Your task – Every word of the listing should be reproduced without alteration.

Data block –
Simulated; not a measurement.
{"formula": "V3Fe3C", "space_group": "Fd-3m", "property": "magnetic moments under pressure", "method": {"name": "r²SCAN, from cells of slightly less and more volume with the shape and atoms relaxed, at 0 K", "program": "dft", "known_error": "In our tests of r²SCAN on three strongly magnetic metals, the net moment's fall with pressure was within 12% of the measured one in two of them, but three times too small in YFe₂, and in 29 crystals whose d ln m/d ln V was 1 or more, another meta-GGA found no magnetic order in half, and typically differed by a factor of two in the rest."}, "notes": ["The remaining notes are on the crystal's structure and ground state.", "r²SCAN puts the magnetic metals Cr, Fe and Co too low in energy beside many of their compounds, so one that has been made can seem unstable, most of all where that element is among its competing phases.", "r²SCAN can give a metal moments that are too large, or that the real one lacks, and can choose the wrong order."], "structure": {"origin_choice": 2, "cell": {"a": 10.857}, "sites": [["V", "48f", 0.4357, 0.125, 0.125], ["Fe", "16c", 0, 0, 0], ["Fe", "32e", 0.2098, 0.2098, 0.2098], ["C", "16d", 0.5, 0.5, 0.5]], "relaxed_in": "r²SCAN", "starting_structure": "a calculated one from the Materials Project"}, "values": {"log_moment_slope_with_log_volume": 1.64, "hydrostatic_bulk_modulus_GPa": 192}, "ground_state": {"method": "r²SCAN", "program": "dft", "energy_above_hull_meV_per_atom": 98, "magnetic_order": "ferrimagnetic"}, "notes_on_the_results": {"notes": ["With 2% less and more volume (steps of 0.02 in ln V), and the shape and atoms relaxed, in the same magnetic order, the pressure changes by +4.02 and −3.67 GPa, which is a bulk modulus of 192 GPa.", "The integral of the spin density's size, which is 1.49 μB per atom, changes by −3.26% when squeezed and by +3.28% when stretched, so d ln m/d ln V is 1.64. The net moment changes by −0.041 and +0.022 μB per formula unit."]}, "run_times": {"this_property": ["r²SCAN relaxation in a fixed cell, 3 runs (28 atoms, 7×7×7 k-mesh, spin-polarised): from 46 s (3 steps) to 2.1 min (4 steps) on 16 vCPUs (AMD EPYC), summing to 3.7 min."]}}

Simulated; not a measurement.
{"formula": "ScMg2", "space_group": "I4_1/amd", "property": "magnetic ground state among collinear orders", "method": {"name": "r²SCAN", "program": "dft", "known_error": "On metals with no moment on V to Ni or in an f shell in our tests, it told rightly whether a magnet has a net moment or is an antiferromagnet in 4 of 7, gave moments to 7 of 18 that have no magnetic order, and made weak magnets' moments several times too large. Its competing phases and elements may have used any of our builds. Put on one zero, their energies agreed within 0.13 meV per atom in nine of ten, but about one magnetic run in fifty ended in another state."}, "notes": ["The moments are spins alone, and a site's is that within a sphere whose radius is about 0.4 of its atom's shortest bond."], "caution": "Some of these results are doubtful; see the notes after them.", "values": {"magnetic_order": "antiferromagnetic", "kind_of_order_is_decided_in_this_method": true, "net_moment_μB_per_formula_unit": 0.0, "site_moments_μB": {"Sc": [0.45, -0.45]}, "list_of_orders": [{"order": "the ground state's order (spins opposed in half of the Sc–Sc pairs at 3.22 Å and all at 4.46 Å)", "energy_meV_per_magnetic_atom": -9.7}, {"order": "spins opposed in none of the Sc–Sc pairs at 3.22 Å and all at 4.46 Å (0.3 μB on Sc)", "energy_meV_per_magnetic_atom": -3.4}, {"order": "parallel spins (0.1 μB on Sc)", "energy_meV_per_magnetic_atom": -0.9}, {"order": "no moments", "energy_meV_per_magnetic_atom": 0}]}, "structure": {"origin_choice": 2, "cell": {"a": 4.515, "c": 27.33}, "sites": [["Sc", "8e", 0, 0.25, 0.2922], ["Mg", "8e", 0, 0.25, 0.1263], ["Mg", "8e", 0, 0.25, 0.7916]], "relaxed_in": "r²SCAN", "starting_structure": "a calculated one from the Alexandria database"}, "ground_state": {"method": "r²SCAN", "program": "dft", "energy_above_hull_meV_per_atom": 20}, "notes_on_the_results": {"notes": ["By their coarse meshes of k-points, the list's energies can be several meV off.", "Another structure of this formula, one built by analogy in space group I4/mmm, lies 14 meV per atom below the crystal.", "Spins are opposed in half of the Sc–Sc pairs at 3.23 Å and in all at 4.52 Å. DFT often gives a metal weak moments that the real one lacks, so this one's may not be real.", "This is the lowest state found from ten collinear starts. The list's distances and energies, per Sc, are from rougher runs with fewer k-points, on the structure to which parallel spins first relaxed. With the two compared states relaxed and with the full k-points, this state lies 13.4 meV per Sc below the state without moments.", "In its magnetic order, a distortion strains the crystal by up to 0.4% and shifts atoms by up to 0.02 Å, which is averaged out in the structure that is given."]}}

The completed task –
Simulated; not a measurement.
{"formula": "V3Fe3C", "space_group": "Fd-3m", "property": "magnetic moments under pressure", "method": {"name": "r²SCAN, from cells of slightly less and more volume with the shape and atoms relaxed, at 0 K", "program": "dft", "known_error": "In our tests of r²SCAN on three strongly magnetic metals, the net moment's fall with pressure was within 12% of the measured one in two of them, but three times too small in YFe₂, and in 29 crystals whose d ln m/d ln V was 1 or more, another meta-GGA found no magnetic order in half, and typically differed by a factor of two in the rest."}, "notes": ["The remaining notes are on the crystal's structure and ground state.", "r²SCAN puts the magnetic metals Cr, Fe and Co too low in energy beside many of their compounds, so one that has been made can seem unstable, most of all where that element is among its competing phases.", "r²SCAN can give a metal moments that are too large, or that the real one lacks, and can choose the wrong order."], "structure": {"origin_choice": 2, "cell": {"a": 10.857}, "sites": [["V", "48f", 0.4357, 0.125, 0.125], ["Fe", "16c", 0, 0, 0], ["Fe", "32e", 0.2098, 0.2098, 0.2098], ["C", "16d", 0.5, 0.5, 0.5]], "relaxed_in": "r²SCAN", "starting_structure": "a calculated one from the Materials Project"}, "values": {"log_moment_slope_with_log_volume": 1.64, "hydrostatic_bulk_modulus_GPa": 192}, "ground_state": {"method": "r²SCAN", "program": "dft", "energy_above_hull_meV_per_atom": 98, "magnetic_order": "ferrimagnetic"}, "notes_on_the_results": {"notes": ["With 2% less and more volume (steps of 0.02 in ln V), and the shape and atoms relaxed, in the same magnetic order, the pressure changes by +4.02 and −3.67 GPa, which is a bulk modulus of 192 GPa.", "The integral of the spin density's size, which is 1.49 μB per atom, changes by −3.26% when squeezed and by +3.28% when stretched, so d ln m/d ln V is 1.64. The net moment changes by −0.041 and +0.022 μB per formula unit."]}, "run_times": {"this_property": ["r²SCAN relaxation in a fixed cell, 3 runs (28 atoms, 7×7×7 k-mesh, spin-polarised): from 46 s (3 steps) to 2.1 min (4 steps) on 16 vCPUs (AMD EPYC), summing to 3.7 min."]}}

Simulated; not a measurement.
{"formula": "ScMg2", "space_group": "I4_1/amd", "property": "magnetic ground state among collinear orders", "method": {"name": "r²SCAN", "program": "dft", "known_error": "On metals with no moment on V to Ni or in an f shell in our tests, it told rightly whether a magnet has a net moment or is an antiferromagnet in 4 of 7, gave moments to 7 of 18 that have no magnetic order, and made weak magnets' moments several times too large. Its competing phases and elements may have used any of our builds. Put on one zero, their energies agreed within 0.13 meV per atom in nine of ten, but about one magnetic run in fifty ended in another state."}, "notes": ["The moments are spins alone, and a site's is that within a sphere whose radius is about 0.4 of its atom's shortest bond."], "caution": "Some of these results are doubtful; see the notes after them.", "values": {"magnetic_order": "antiferromagnetic", "kind_of_order_is_decided_in_this_method": true, "net_moment_μB_per_formula_unit": 0.0, "site_moments_μB": {"Sc": [0.45, -0.45]}, "list_of_orders": [{"order": "the ground state's order (spins opposed in half of the Sc–Sc pairs at 3.22 Å and all at 4.46 Å)", "energy_meV_per_magnetic_atom": -9.7}, {"order": "spins opposed in none of the Sc–Sc pairs at 3.22 Å and all at 4.46 Å (0.3 μB on Sc)", "energy_meV_per_magnetic_atom": -3.4}, {"order": "parallel spins (0.1 μB on Sc)", "energy_meV_per_magnetic_atom": -0.9}, {"order": "no moments", "energy_meV_per_magnetic_atom": 0}]}, "structure": {"origin_choice": 2, "cell": {"a": 4.515, "c": 27.33}, "sites": [["Sc", "8e", 0, 0.25, 0.2922], ["Mg", "8e", 0, 0.25, 0.1263], ["Mg", "8e", 0, 0.25, 0.7916]], "relaxed_in": "r²SCAN", "starting_structure": "a calculated one from the Alexandria database"}, "ground_state": {"method": "r²SCAN", "program": "dft", "energy_above_hull_meV_per_atom": 20}, "notes_on_the_results": {"notes": ["By their coarse meshes of k-points, the list's energies can be several meV off.", "Another structure of this formula, one built by analogy in space group I4/mmm, lies 14 meV per atom below the crystal.", "Spins are opposed in half of the Sc–Sc pairs at 3.23 Å and in all at 4.52 Å. DFT often gives a metal weak moments that the real one lacks, so this one's may not be real.", "This is the lowest state found from ten collinear starts. The list's distances and energies, per Sc, are from rougher runs with fewer k-points, on the structure to which parallel spins first relaxed. With the two compared states relaxed and with the full k-points, this state lies 13.4 meV per Sc below the state without moments.", "In its magnetic order, a distortion strains the crystal by up to 0.4% and shifts atoms by up to 0.02 Å, which is averaged out in the structure that is given."]}}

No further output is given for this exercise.